Died: April 17, 1790 (Philadelphia, Pennsylvania) 


In honor of today's major sporting event (and because there are obviously no Founding Fathers from Kansas City) I decided to put this week's spotlight on Philadelphia's favorite son.  Benjamin Franklin's life actually began in Boston, Massachusetts, as the 10th and final son of a candle and soap maker named Josiah and his second wife, Abiah.  With parents of humble means and a total of 16 siblings, the young man was unable to have sufficient schooling to achieve his father's dream of him going into ministry.  With an older brother already established as a printer, however, Benjamin was apprenticed at the age of 12 to follow in his footsteps.  Three years later that older brother, James, founded a newspaper named The New England Courant, the first of its kind in Massachusetts and one of the first throughout the American colonies.  Young Benjamin was precocious and attempted to write for and help run the paper, including submitting letters under the pseudonym "Silence Dogood" which were quite popular with readers, but his brother was jealous and frequently resorted to beatings to keep his lowly apprentice brother in his place.  Dissatisfied with the direction of his life, Benjamin ran away from Boston in 1723 at the age of 17 and eventually made his way through New York and New Jersey and into Pennsylvania.

Once in Philadelphia, Benjamin Franklin was able to find work in a print shop to provide for himself while living with a local family by the name of Read.  Pennsylvania's Governor William Keith convinced him to travel to London with promises of support so that Franklin could set himself up with his own printing business and afford to marry the daughter of his host family, Deborah Read.  The promises turned out to be empty, however, and Franklin was forced to support himself in England by once again working as a printer while Deborah married another man back in Philadelphia.  By 1726 he returned home to Pennsylvania to work as a merchant with a friend named Thomas Denham, but after his partner's unexpected death soon thereafter Franklin once again returned to the printing business.  In 1728 he had a child with a woman who is unknown to history, and in 1730 he was finally able to marry Deborah Read as her husband had abandoned her and run away.  Although his personal life had been quite complicated to that point, he finally had some stability and was at last able to settle down while also establishing relationships with other men in a philosophical discussion group he formed called Junto.
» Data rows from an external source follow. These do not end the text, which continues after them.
Relaxed structures from a DFT study of an N dangling bond (backed by two Si) near the interface of Si3N4 on the polar faces of GaN

They can include metastable forms and reference structures, such as a clean host or a free molecule. Learned potentials proposed many of the starting structures, and made any amorphous part.

A reaction's end (Ga75H20N146Si50, net moment 1 μB), relaxed in r2SCAN:
291
Lattice="11.4786 0 0 -0.4415 11.4701 0 -0.2932 -0.2245 23.9293" pbc="T T T"
H 7.25 10.301 0.022
N 10.16 1.232 0.442
N 0.033 6.631 0.544
N 9.183 4.406 0.686
N 1.686 0.433 0.839
N 6.992 1.967 0.796
N 3.838 2.714 0.839
N 0.762 3.567 0.836
N 6.13 4.981 0.766
N 2.167 8.858 0.831
N 10.539 9.637 0.783
N 4.303 11.091 0.78
N 3.057 5.778 0.864
N 8.304 7.357 0.927
N 5.265 8.08 0.894
N 7.418 10.405 1.011
Ga 8.738 2.499 1.25
Ga 10.135 7.842 1.348
Ga 9.233 10.974 1.317
Ga 6.529 0.275 1.447
Ga 0.403 1.679 1.358
Ga 5.691 3.172 1.409
Ga 10.95 4.876 1.419
Ga 4.752 6.263 1.415
Ga 1.784 7.031 1.365
Ga 0.841 10.184 1.387
Ga 3.372 0.902 1.455
Ga 2.583 4.087 1.464
Ga 7.845 5.562 1.46
Ga 3.917 9.34 1.493
Ga 6.999 8.616 1.559
N 0.357 1.743 3.336
N 8.797 2.505 3.268
N 10.968 4.834 3.339
N 10.107 7.849 3.31
N 9.222 10.94 3.297
N 6.534 0.198 3.401
N 3.474 0.949 3.405
N 5.655 3.261 3.369
N 2.571 4.004 3.407
N 7.876 5.551 3.38
N 4.816 6.319 3.384
N 1.694 7.092 3.35
N 3.91 9.366 3.412
N 0.815 10.125 3.361
N 7.003 8.615 3.463
Ga 1.682 0.452 3.989
Ga 10.093 1.239 3.992
Ga 7.014 1.997 3.96
Ga 3.902 2.735 4.028
Ga 0.804 3.51 3.997
Ga 9.211 4.268 3.982
Ga 6.103 5.031 4.02
Ga 3.025 5.809 3.983
Ga -0.051 6.604 4.015
Ga 8.353 7.337 4.017
Ga 2.122 8.864 4.023
Ga 10.532 9.649 3.978
Ga 7.458 10.43 4.007
Ga 5.23 8.085 4.058
Ga 4.345 11.159 4.057
N 7.011 1.988 5.932
N 9.216 4.275 5.933
N 3.023 5.808 5.946
N 10.531 9.65 5.939
N 1.689 0.459 5.962
N 10.096 1.225 5.956
N 3.904 2.743 5.978
N 0.811 3.512 5.953
N 6.116 5.034 5.961
N -0.064 6.585 5.961
N 8.346 7.346 5.957
N 5.229 8.098 5.991
N 2.13 8.879 5.972
N 7.457 10.416 5.96
N 4.344 11.162 6
Ga 6.561 0.21 6.6
Ga 3.445 0.967 6.625
Ga 0.382 1.733 6.626
Ga 8.767 2.493 6.589
Ga 5.676 3.245 6.591
Ga 2.58 4.026 6.597
Ga 10.981 4.791 6.588
Ga 7.887 5.554 6.563
Ga 4.786 6.302 6.599
Ga 1.713 7.088 6.594
Ga 10.106 7.88 6.603
Ga 7.007 8.627 6.577
Ga 3.896 9.373 6.613
Ga 0.81 10.155 6.627
Ga 9.219 10.915 6.615
N 8.765 2.495 8.543
N 5.671 3.237 8.542
N 10.994 4.794 8.537
N 7.884 5.566 8.5
N 4.792 6.291 8.546
N 1.719 7.091 8.536
N 7.001 8.629 8.52
N 6.549 0.194 8.561
N 3.444 0.968 8.582
N 0.393 1.731 8.598
N 2.584 4.022 8.553
N 10.113 7.907 8.552
N 3.894 9.358 8.552
N 0.82 10.156 8.601
N 9.22 10.914 8.577
Ga 9.21 4.302 9.128
Ga -0.052 6.601 9.141
Ga 8.338 7.355 9.122
Ga 5.238 8.085 9.141
Ga 10.097 1.231 9.211
Ga 6.997 1.978 9.187
Ga 3.901 2.752 9.215
Ga 0.837 3.521 9.234
Ga 6.132 5.018 9.155
Ga 3.017 5.803 9.197
Ga 2.136 8.861 9.225
Ga 7.448 10.398 9.188
Ga 4.319 11.143 9.177
Ga 1.705 0.451 9.302
Ga 10.548 9.681 9.289
N 8.349 7.376 11.037
N 9.204 4.339 11.051
N 6.147 4.985 11.106
N 3.011 5.805 11.142
N -0.057 6.632 11.061
N 5.25 8.048 11.077
N 4.277 11.094 11.114
N 10.083 1.247 11.157
N 6.996 1.957 11.153
N 3.901 2.757 11.17
N 0.837 3.544 11.213
N 2.148 8.834 11.181
N 7.436 10.393 11.156
N 1.714 0.442 11.298
N 10.558 9.74 11.323
Ga 6.481 0.151 11.712
Ga 8.776 2.562 11.696
Ga 10.967 4.862 11.656
Ga 7.877 5.62 11.714
Ga 4.802 6.251 11.701
Ga 10.097 7.894 11.735
Ga 7.003 8.586 11.704
Ga 5.674 3.218 11.774
Ga 1.678 7.049 11.815
Ga 3.935 9.281 11.753
Ga 3.498 0.969 11.866
Ga 0.362 1.752 11.904
Ga 2.603 4.053 11.911
Ga 9.133 11.001 11.871
Ga 0.931 10.105 12.014
N 6.103 -0.032 13.54
H 3.83 1.134 13.454
H 0.268 1.785 13.452
N 8.913 2.944 13.547
N 10.805 5.155 13.599
N 8.086 5.765 13.631
N 5.007 6.091 13.598
N 10.007 7.79 13.63
N 6.986 8.268 13.593
N 1.406 7.111 13.739
N 4.06 8.668 13.745
N 2.948 4.247 13.789
N 9.024 -0.017 13.931
N 5.582 3.128 13.856
H -0.022 4.465 14.007
N 1.574 9.804 13.956
H 6.554 3.371 14.083
Si 9.144 4.555 14.085
Si 8.405 7.405 14.148
H 4.265 9.605 14.127
Si 5.497 7.597 14.194
Si 4.556 4.634 14.348
Si -0.21 6.804 14.268
Si 2.383 8.322 14.479
H 9.326 10.965 14.484
Si 5.576 1.306 14.554
Si 6.957 11.158 14.616
Si 8.819 1.703 14.698
Si 2.187 3.841 15.248
Si 0.904 10.597 15.243
N 7.242 1.355 15.269
N 0.551 3.42 15.311
N 1.538 0.808 15.486
N 10.679 10.658 15.659
N 3.394 2.71 15.84
N 9.171 4.317 15.757
N 4.655 0.428 15.901
N 10.083 1.829 15.896
N 5.692 7.633 15.907
N 8.47 7.85 15.854
N 6.59 10.157 15.926
N -0.391 6.77 16.016
N 4.705 4.82 16.08
Si -0.083 0.828 16.25
Si 10.568 3.447 16.21
N 2.796 8.024 16.171
Si 3.033 1.153 16.281
H 9.008 5.117 16.355
N 1.942 5.234 16.374
Si 7.038 8.572 16.441
Si 9.808 7.579 16.895
Si 4.371 7.909 16.901
N 1.291 10.033 16.89
Si 5.272 10.846 16.916
Si 4.547 3.33 16.977
H 6.42 2.037 17.053
Si 3.439 5.374 17.191
Si 0.49 5.729 17.15
Si -0.368 10.211 17.283
N 4.245 9.559 17.528
N 11.034 4.216 17.641
Si 2.506 9.158 17.598
N 5.702 2.346 17.715
H 6.805 6.039 17.845
N 2.596 1.337 17.925
N 10.311 8.918 17.927
N -0.147 0.33 17.985
N 9.39 6.44 18.093
N 4.054 6.677 18.097
N 6.854 0.106 18.17
N 3.493 3.984 18.188
N 7.087 8.755 18.153
H 2.043 0.599 18.335
N 0.605 6.73 18.586
H 8.72 2.134 18.68
Si 7.923 5.99 18.8
Si 2.668 2.718 18.932
Si 7.375 10.349 18.878
Si 5.918 1.264 19.148
N 9.629 2.199 19.131
Si 10.044 3.881 19.077
N 8.347 4.425 19.345
N 2.103 8.84 19.332
Si 10.363 0.682 19.409
Si 10.565 6.506 19.372
N 8.983 10.666 19.494
Si 10.115 9.292 19.634
Si 6.501 8.118 19.72
Si 4.273 6.266 19.822
N 4.978 -0.071 19.95
Si 1.603 7.258 19.939
N 1.294 3.021 19.96
N 3.806 2.295 20.123
N 10.923 4.974 20.089
N 5.424 4.893 20.167
N 2.563 5.85 20.273
N 7.497 6.856 20.255
N 9.9 7.769 20.315
N 4.892 7.915 20.266
N 6.642 9.747 20.317
N 6.397 2.467 20.368
Si 7.107 4.034 20.442
N 2.142 0.313 20.507
Si 1.125 4.646 20.614
N -0.027 9.885 20.591
Si 1.718 10.057 20.58
Si 3.775 0.734 20.796
Si 4.891 3.359 20.756
Si 4.78 9.731 20.802
N 10.988 0.931 21.131
Si 1.128 1.592 21.052
H -0.389 10.697 21.108
Si 8.697 7.372 21.471
H 0.164 8.227 21.52
N 0.705 7.363 21.561
N 3.138 9.871 21.674
Si 7.261 10.091 21.917
N 8.362 0.282 22.144
N 7.36 4.298 22.178
N 0.775 4.825 22.324
N 8.209 8.746 22.323
N 4.515 3.631 22.415
N 9.547 6.025 22.364
N 5.529 10.141 22.403
H 7.562 0.822 22.497
N 4.077 0.934 22.472
Si 9.803 1.256 22.497
N 1.674 2.296 22.536
N 10.119 3.032 22.519
H 5.49 6.116 22.564
Si -0.162 6.235 22.65
Si 8.967 4.394 22.839
Si 5.783 4.719 22.947
Si 3.427 2.4 23.047
Si 0.38 3.348 23.044
Si 4.051 10.822 22.959
H 1.932 8.633 23.738
H 10.174 9.398 23.691
H 7.956 7.286 23.845
H 5.011 7.911 23.804

A reaction's end (Ga75H22N146Si50, net moment 1 μB), relaxed in HSE06:
293
Lattice="11.4786 0 0 -0.4415 11.4701 0 -0.2932 -0.2245 23.9293" pbc="T T T"
H 7.251 10.298 0.024
N 10.161 1.232 0.446
N 0.03 6.63 0.54
N 9.183 4.406 0.685
N 6.993 1.966 0.818
N 3.838 2.714 0.837
N 0.762 3.566 0.835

Despite failing in many ways, Benjamin Franklin considered himself to be able to instruct others in morality, which he believed was displayed in actions rather than in beliefs.  He had been raised under the influence of Massachusetts Puritans and Pennsylvania Quakers, exposed to the British Enlightenment, spent time among the Moravians of Bethlehem, PA, and was a rising member of his local Masonic Lodge.  All of these influences played a role in the causes Franklin chose to champion, including the formation of a professional police force and volunteer fire brigade.  Financial success came hand-in-hand with social contributions, as he was able to start writing and printing his famous Poor Richard's Almanac in 1732 shortly after launching America's first public library.  Business became so good that Franklin was soon able to forge printing partnerships in other cities and he began contributing more time to public service, including time as postmaster and clerk as well as spearheading an effort to raise a militia to help protect residents from French and Spanish raiders.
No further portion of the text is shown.